Understanding the charge transport properties of redox active metal-organic conjugated wires.

Layer-by-layer assembly of the dirhodium complex [Rh ₂ (O ₂ CCH ₃ ) ₄ ] (Rh ₂ ) with linear N , N '-bidentate ligands pyrazine (L _S ) or 1,2-bis(4-pyridyl)ethene (L _L ) on a gold substrate has developed two series of redox active molecular wires, (Rh ₂ L _S ) _n @Au and (Rh ₂ L _L ) _n @Au ( n = 1-6). By controlling the number of assembling cycles, the molecular wires in the two series vary systematically in length, as characterized by UV-vis spectroscopy, cyclic voltammetry and atomic force microscopy.
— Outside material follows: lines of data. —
Calculated properties

Within rev-vdW-DF2, CH2C(O)CHC(CH2)O on Rh(211) is found to have a net Bader charge on the adsorbate of -0.82 e, a work function change on adsorption (one adsorbate per 1.07 nm²) of -0.18 eV and a highest harmonic wavenumber of the adsorbate of 3104 cm-1.
wurtzite ZnO with 33.3% Mg on the cation sublattice ((0001) film, in-plane biaxial strain +1%, a single quasi-random Zn32Mg16O48 configuration) was studied in r²SCAN+rVV10, where its mean Born effective charge of Zn (perpendicular to c) equals 2.03 e, its mean Born effective charge of Zn (along c) equals 2.06 e, its mean Born effective charge of Mg (perpendicular to c) equals 1.89 e, its mean Born effective charge of Mg (along c) equals 1.98 e, its mean Born effective charge of O (perpendicular to c) equals -1.98 e and its mean Born effective charge of O (along c) equals -2.03 e.
Within one-shot HSE06 on r²SCAN+rVV10 orbitals and geometries, a free-standing (0001) film of 2 cation layers cut from wurtzite (P63mc) GaN (2×2 cell, with 3 × (OH⁻ added on the positive face and H⁺ added on the negative face) per 35 Å² cell) (remark: this method missed its lab check; sensitive to the arrangement of H; the k-mesh can miss a band edge) is found to have an ionisation energy (from the bulk band edge, polarization's positive face) of 7.36 eV and an ionisation energy (from the bulk band edge, polarization's negative face) of 5.03 eV.
gaseous Mo(acac)⁺ (quintet, cation of: (acetylacetonato)molybdenum) was studied in ωB97X-D3(BJ), where its Mo-O distance (center to ligand) equals 1.962 Å and its O-Mo-O angle equals 93 degrees.
Within LAK on r²SCAN geometries, an In atom (bonded to 5 O at 2.04 to 2.22 Å) (the lower in coupling of 2 such) in In2O3 in the amorphous phase (non-defective cell, melt-quench realization 1) (remark: such values missed their lab check, which had only other elements; a learned potential made the glass; the sign means little, as η is near 1) is found to have a quadrupole coupling C_Q of ¹¹⁵In of -216 MHz.
Within DFT-r2SCAN, F interstitial in 5:1:6 (In:Ga:Zn) amorphous In-Ga-Zn oxide (-1 charge state, F as fluoride coordinated to three Zn atoms at 1.95, 2.10 and 2.32 Å) (remark: a learned potential made the glass) is found to have a highest harmonic wavenumber of the defect's atoms, with the host held of 373 cm-1 and a Bader charge of that F of -0.79 e.
Tricarbonyl(1,3-cyclohexadiene)ruthenium adsorbed on a full inhibitor layer of pyridine (bound by pyridine → C5H4N* + ½ H2; 4.5 per nm²) on clean TiN(100) (1.78 nm² supercell) was studied in r²SCAN+rVV10 (remark: not checked against measurements; its electronic state is in doubt), where its molecular adsorption energy (negative if bound) equals -0.54 eV.
Within DFT-r2SCAN, a Zn atom (bonded to 4 O; 2.84 Å from the defect) at interstitial H (charge +1; as a hydroxyl; nearest metals Ga at 2.5 Å, In at 2.7 Å, Ga at 2.8 Å, Zn at 2.8 Å and In at 2.9 Å) in amorphous In-Ga-Zn-O (In:Ga:Zn = 2:2:1) (remark: such values missed their lab check; a learned potential made the glass) is found to have a quadrupole coupling C_Q of ⁶⁷Zn of 13.4 MHz and a field-gradient asymmetry η of 0.56.
dissociative electron attachment to gas-phase SiO2 yielding O⁻ and SiO was studied in r²SCAN-D4//ωB97X-D3(BJ) (remark: not checked against measurements), where its thermochemical threshold energy at 0 K equals 3.09 eV.
The ligand transfer Cl* + CF3COOH → CF3COO* + HCl, which hands CF3COO to a top Ni atom (originally bonded to 5 Cl) on NiCl2(10-14) (1.44 nm² cell) was studied in r²SCAN+rVV10 (remark: this method missed its lab check on barriers; a lower path may exist), where its activation barrier (from the adsorbed state) equals 1.00 eV, its transition-state energy (relative to the separated reactants) equals 0.02 eV, its reverse barrier (from the adsorbed products) equals 0.06 eV and its overall barrier (largest rise from any state to a later one, desorption included) equals 1.50 eV.
an isolated pair of neutral C and Mg atoms (lowest electronic state found, spin-unrestricted) was studied in scalar-relativistic ωB97M-V (remark: unlike r2SCAN's), where its net number of unpaired spins (0.7 Å apart) equals 0.00 and its net number of unpaired spins (1.1 Å apart) equals 0.00.
The reaction 1/2 O2(g) → O(surface) on 4H-SiC(0001), with one H on each top Si atom, after adsorbing 24.4 O per nm² (0.98 nm² surface cell) was studied in rev-vdW-DF2//r²SCAN+rVV10 (remark: r2SCAN+rVV10 missed its lab check on metals; a rebuilt layer, which a real surface needn't reach; on the hexagonally stacked one of this polytype's two terraces), where its mean reaction energy (from zero up to this coverage) equals -3.58 eV and its mean reaction energy (from 12.2 per nm² up to this coverage) equals -2.92 eV.
Within rev-vdW-DF2, subsurface interstitial O under the Al-terminated γ-TiAl(110) surface (indices of the four-atom cell, 1.5 O atoms/nm², most stable site 2.15 to 5 Å deep) (remark: this method missed its lab check on pure metals) is found to have an absorption energy (O taken from gaseous H2O minus H2, negative if exothermic) of -1.27 eV and an energy relative to O on the surface of 0.78 eV.
Within DFT-r2SCAN, an O vacancy in amorphous In-Ga oxide (In:Ga = 1:5) (mean over O sites bonded to 3 Ga) (remark: a learned potential made the glass; not checked against measurements) is found to have an energy relative to the average O site (charge +2) of 0.01 eV.
An O atom (bonded to 1 Zn at 1.95 Å and 2 Hf at 2.05 to 2.16 Å; 4.1 Å from the defect's centre; at the interface) at an O vacancy with added 2 H (charge +4; 1.2 Å into the amorphous InGaZn4O7 from the interface) in a stack of a-HfO2/a-InGaZn4O7 stack was studied in PBEsol ΔSCF on HSE06 geometries (remark: atoms' shifts narrowly missed their lab check; one small model of the interface; includes a wider rearrangement of the stack; the passivant doesn't stay bonded at the defect), where its core-level O 1s binding-energy shift (relative to the mean line inside the amorphous InGaZn4O7 without the defect) equals -0.22 eV, its initial-state part of the O 1s shift (relative to the mean line inside the amorphous InGaZn4O7 without the defect) equals -0.36 eV and its final-state (screening) part of the O 1s shift (relative to the mean line inside the amorphous InGaZn4O7 without the defect) equals 0.14 eV.
the third saddle point along the reaction path for Ge–Si bond rupture by HF in water-solvated GeH(OH)2-SiH3 (cluster model for SiGe) (3 further explicit waters, etchant at 1 mol/L, associative path; at this point: 2 H transfers) was studied in B3LYP-D4/C-PCM, where its Ge-Si distance (bond to the leaving group) equals 4.221 Å and its magnitude of the imaginary frequency equals 530 cm-1.
Within CCSD(T)//ωB97X-D3(BJ), H⁻ formation from gaseous HCNH by electron-induced ion-pair dissociation, leaving HNC⁺ (parent molecule: iminomethyl radical) (remark: not checked against measurements) is found to have a thermochemical threshold energy at 0 K of 12.64 eV.
A substitutional Hf impurity at the Si site (Hf(Si)) in α-quartz SiO2 was studied in r²SCAN with HSE06 band edges (remark: the carriers may be the host's own), where its lowest stable charge equals -2 e.
Within r²SCAN+rVV10, InCl3 adsorbed on amorphous HfO2 with 6.7 OH per nm² (coverage 0.84 per nm², intact) (remark: one small patch, and a learned potential made the glass) is found to have a shortest bond from adsorbate Cl to surface Hf of 2.67 Å, a shortest bond from adsorbate In to surface O of 2.11 Å, a shortest hydrogen bond (O-H···Cl, from the surface's H to the acceptor) of 2.08 Å and a largest change in In-Cl bond length on adsorption of 0.281 Å.
Within transition-state theory on HSE06-D3(BJ)//r²SCAN+rVV10, the reaction [C5H7O2]* + HfCp2Me2 → Me* + [C5H7O2]Hf(C5H5)2Me (HfCp2Me2 = bis(cyclopentadienyl)dimethylhafnium) at a full inhibitor layer of acetylacetone (enol) (bound by Hacac + NH2* → C5H7O2* + NH3; 3.4 per nm²), less one molecule per cell, on a-Si3N4 with 4.3 NH2/nm² and 4.3 NH/nm² (10 Pa gas pressure, 1.16 nm² cell) (remark: not checked against measurements; from a constrained structure, not a true saddle; its edge-sharing tetrahedra may be unusually reactive; one patch of a glass that a learned potential made; the slab has a lower form; with estimated vibrations) is found to have a log10 of the rate constant of the reaction from the adsorbed state in s⁻¹ (250 °C) of -33.0.
Within HSE06 on r²SCAN geometries, a Zn atom (bonded to 4 O at 1.92 to 2.07 Å) in amorphous In-Ga-Zn oxide (In:Ga:Zn = 1:1:2) (defect-free, quenched sample 5) (remark: such values missed their lab check; a learned potential made the glass) is found to have a quadrupole coupling C_Q of ⁶⁷Zn of -21.4 MHz.
Within dielectric-dependent r²SCAN hybrid on r²SCAN geometries, the TED in AlN [No. 186] (Burgers vector 1/3⟨11-20⟩, line along [0001], glide plane (1-100), core structure: open 10 ring, dipole array with cores 18 Å apart) (remark: the same calculation in r2SCAN missed its lab check; depends a little on where the elastic correction puts the line; microscopy shows another core structure; its two lowest structures tie in other cells; the structures' cores lie at unlike spacings) is found to have a core energy above that of the lowest structure in r2SCAN of 0.185 eV/Å.
Within PBEsol ΔSCF on r²SCAN+rVV10 geometries, a Cl atom (in Cl2MoO; bonded to Mo) of the adsorbed product of the step MoO2Cl2 → MoOCl2* + O* on adsorbate-free Ru (0001) facet (adsorbed at an areal density of 0.99/nm²) (remark: not checked against measurements; the product may have lower forms) is found to have a core-level Cl 2p3/2 binding-energy shift (relative to Cl bonded to Mo in gaseous MoO2Cl2, after adding the adsorbate-free surface's work function) of -3.29 eV.
Within LC-ωPBE-D3(BJ)/SMD//B3LYP-D4, the aqueous cleavage of the Si-O bond of Si(CH3)3-OSi(OH)3 (a cluster model of a silylated oxide or low-k film) by H3PO4 with H3O⁺ (3 further explicit waters, etchant at 1 mol/L, its parts already together, direct path with no adduct) (remark: this method missed its lab check; the change with temperature is unreliable) is found to have a log10 of the Eyring rate per bond in s⁻¹ (80 °C, 1 mol/L of preassociated etchant) of -3.0 and a log10 of the Eyring rate per bond in s⁻¹ (160 °C, 1 mol/L of preassociated etchant) of -1.9.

The current-voltage characteristics recorded by conductive probe atomic force microscopy indicate a mechanistic transition for charge transport from voltage-driven to electrical field-driven in wires with n = 4, irrespective of the nature and length of the wires. Whilst weak length dependence of electrical resistance is observed for both series, (Rh ₂ L _L ) _n @Au wires exhibit smaller distance attenuation factors ( β ) in both the tunneling ( β = 0.044 Å ^-1 ) and hopping ( β = 0.003 Å ^-1 ) regimes, although in (Rh ₂ L _S ) _n @Au the electronic coupling between the adjacent Rh ₂ centers is stronger. DFT calculations reveal that these wires have a π-conjugated molecular backbone established through π(Rh ₂ )-π(L) orbital interactions, and (Rh ₂ L _L ) _n @Au has a smaller energy gap between the filled π*(Rh ₂ ) and the empty π*(L) orbitals. Thus, for (Rh ₂ L _L ) _n @Au, electron hopping across the bridge is facilitated by the decreased metal to ligand charge transfer gap, while in (Rh ₂ L _S ) _n @Au the hopping pathway is disfavored likely due to the increased Coulomb repulsion. On this basis, we propose that the super-exchange tunneling and the underlying incoherent hopping are the dominant charge transport mechanisms for shorter ( n ≤ 4) and longer ( n > 4) wires, respectively, and the Rh ₂ L subunits in mixed-valence states alternately arranged along the wire serve as the hopping sites.